Paramus also took it a step further, as the ordinance also bans polystyrene, or Styrofoam, food containers, to take effect in January 2020.

The ordinance was approved by the borough council on Wednesday, Aug. 21, with a crowd that included a number of young girl and boy scouts from the community in support of the restrictions.

Paramus is home to between 700 and 800 retail stores, according to, and sees more than six billion dollars in retail sales a year, which historically has topped all other zip codes in the country.

It promptly was applauded on Facebook by the non-profit Association of New Jersey Environmental Commissions (ANJEC), which noted there now are at least 70 plastic reduction ordinances passed in NJ as of mid-August.

New Jersey uses 4.4 billion plastic bags a year, according to the NJ League of Conservation Voters.

Back in May, state Senator Bob Smith announced his intention to expand a proposal for a ban on single-use plastics to also include disposal paper bags.

He and fellow Democratic state Senator Linda Greenstein sponsored the original proposal last fall, which would charge 10 cents for disposable paper bags.

It came on the heels of Gov. Phil Murphy vetoing a 2018 measure that would have imposed a 5 cent tax on plastic and paper disposable bags across NJ.

Smith says the ban on plastic bags is an urgent issue, as plastics have turned up in many waterways and the food chain itself.

Scientists have found plastic fragments in hundreds of species, including 86% of all sea turtle species, 44% of all seabird species and 43% of all marine mammal species, according to Environment New Jersey.

The addition of paper bags to the proposed ban has sparked conversation around NJ about whether it's a "better" choice without sacrificing convenience.

"If landfilled, plastic bags are more environmentally benign than paper, as they require less space; paper occupies approximately half of overall landfill volume," according to the Environmental Literacy Council. More emissions are created by vehicles transporting paper bags to stores, as "It would take approximately seven trucks to transport the same number of paper bags as can be transported by a single truck full of plastic bags."
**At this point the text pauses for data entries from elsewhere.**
Surrogate-model predictions for known or invented materials (not first-principles results).

ML-r2SCAN meta-GGA predicts that LaCoCr (space group Imma, #74) has a volume-normalized absorption cross section of a small nanosphere in water (700–1350 nm) of 3.97 μm²/μm³.
ML-r²SCAN+rVV10 gives Pu$_{3}$PGe$_{2}$ (space group Immm, #71) an intensity reflection coefficient at 650 nm of 45.9 %.
ML-r2SCAN meta-GGA gives Y$_{6}$Ru$_{2}$Ga (space group Immm, #71) a volume-normalized absorption cross section of a small nanosphere in water (700–1350 nm) of 4.70 μm²/μm³.
ML-r²SCAN shifted to the HSE06 gap predicts that MgZnBeO$_{3}$ (space group P6$_{3}$22, #182) has an absorption coefficient at 589 nm from direct transitions of 0.0 per μm.
ML-r²SCAN+rVV10 predicts that ThNi$_{2}$(10-11) grown on bcc W(111), fit 3 has a shortest distance across the interface of 2.42 angstrom.
ML-r2SCAN meta-GGA predicts that KHgAsO$_{4}$ (space group Pnma, #62) has an electron effective mass m$_{e}$* along the c direction of 0.48 m0.
ML-r²SCAN+rVV10 predicts that PtEuS3 (space group P321) has a volume-normalized absorption cross section of a small nanosphere in water (400–700 nm) of 9.0 μm²/μm³.
ML-r²SCAN+rVV10 gives K$_{2}$TiSe$_{3}$ (space group Cmc2$_{1}$, #36) an A^U of 1.68.
ML-r2SCAN meta-GGA gives double perovskite LiLa$_{2}$NbO$_{6}$ a c$_{V}$(298 K) of 0.426 J/(g K).
ML-r2SCAN meta-GGA gives RuPtGaAl (space group Pmmm) a longitudinal wave speed c$_{L}$ of 5.48 km/s.
ML-r2SCAN meta-GGA gives ordered CrP$_{0.5}$As$_{0.5}$ (space group Amm2, #38) a formation energy per atom including spin-orbit coupling of -0.44 eV per atom.
ML-r2SCAN meta-GGA predicts that YPt$_{5}$Al$_{2}$ (space group P3m1, #156) has an interband ε$_{2}$ averaged over 800–2500 nm of 36.1.
ML-r2SCAN meta-GGA predicts that SrIn$_{2}$RuAs (space group P4/mmm, #123) has an optical dielectric constant (imaginary part, 633 nm) of 14.3.
ML-r2SCAN meta-GGA gives PO(SO$_{4}$) (space group P-1, #2) a Fröhlich α (electrons) of 3.8.
ML-r2SCAN meta-GGA gives V$_{9}$Hg$_{2}$B$_{16}$ (space group P-3m1, #164) a r.m.s. Fermi speed of 3.37 ×10⁵ m/s.
ML-r2SCAN meta-GGA predicts that Hf4CoPd (space group P4/mmm) has a Young's modulus of elasticity of 160 GPa.
ML-r2SCAN meta-GGA predicts that CdAl4P4S (space group R3m) has a widest gap in the phonon density of states of 17 cm-1.
ML-r²SCAN+rVV10 shifted to the HSE06 gap predicts that Ge8H4FN3O3 (space group P-1) has a n(589 nm) of 2.29.
ML-r²SCAN+rVV10 predicts that Cs2LiPaO4 (space group P2/m) has a splitting of the top two valence bands of 0.417 eV.
ML-r²SCAN and r²SCAN+rVV10 predicts that LaYTe$_{3}$ (space group Pnma, #62) has a refractive index n of 3.18.
ML-r2SCAN meta-GGA predicts that a neutral vacancy on the Ti sublattice in TiRuP (space group P-62m, #189) (under titanium-rich conditions) has a formation energy without structural relaxation of 2.85 eV.
ML-r²SCAN+rVV10 gives C$_{2}$H$_{4}$NaO$_{6}$P (space group P2/c, #13) a Young's modulus of elasticity of 39.6 GPa.
ML-r2SCAN meta-GGA gives NaNd2NbO6 (space group C2/m) an effective mass of the electron polaron of 6.0 m0.
ML-r2SCAN meta-GGA predicts that Y$_{2}$MgPt$_{3}$ (space group P4/mmm, #123) has an optical dielectric constant (imaginary part, 633 nm) of 12.1.
ML-r²SCAN+U+rVV10 and HSE06 predicts that KIn2PuI6 (space group R3) has a birefringence magnitude of 0.036.
ML-r2SCAN meta-GGA gives SrCa$_{4}$Al$_{4}$Zn$_{8}$Cu$_{14}$ (space group Pmmn, #59) an A^U of 0.240.
ML-r2SCAN meta-GGA predicts that GaAg$_{2}$Bi$_{2}$Se$_{5}$ (space group P4mm, #99) has a N(E$_{F}$) with SOC of 0.245 per eV per atom.
ML-HSE06 hybrid DFT gives a (021)-oriented surface of Sr$_{2}$LiFe$_{7}$O$_{12}$ (space group Pmc2$_{1}$, #26) (from the bulk band edges) an EA of 3.15 eV.
ML-r2SCAN meta-GGA gives GdY$_{8}$AgPSe$_{8}$ (space group Fm-3m, #225) a lateral contraction ratio ν of 0.278.
ML-r²SCAN+U gives CuBe$_{4}$O$_{5}$ (space group P1, #1) a largest site-resolved magnetic moment of 0.70 Bohr magnetons.
ML-r²SCAN shifted to the HSE06 gap predicts that SrLuAl3O7 (space group Cmm2) has an absorption coefficient at 589 nm from direct transitions of 0.0 per μm.
ML-r2SCAN meta-GGA gives Ca$_{8}$Pd$_{2}$Cu (space group C2/m, #12) a spin polarization at the Fermi level of 3 %.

Among supporters of the proposal is The New Jersey Food Council, an alliance of food retailers and their supplier partners.

"As more customers shift their shopping habits and bring reusable bags, we think it’s a sensible solution to phase out and ban both plastic and paper single use bags," NJ Food Council President and CEO Linda Doherty said in a written response to NJ 101.5 News.

Doherty also said "As customers choose to reuse, we support this uniform progressive policy at the checkout. We are prepared to work with the Legislature and the Murphy Administration on a statewide standard."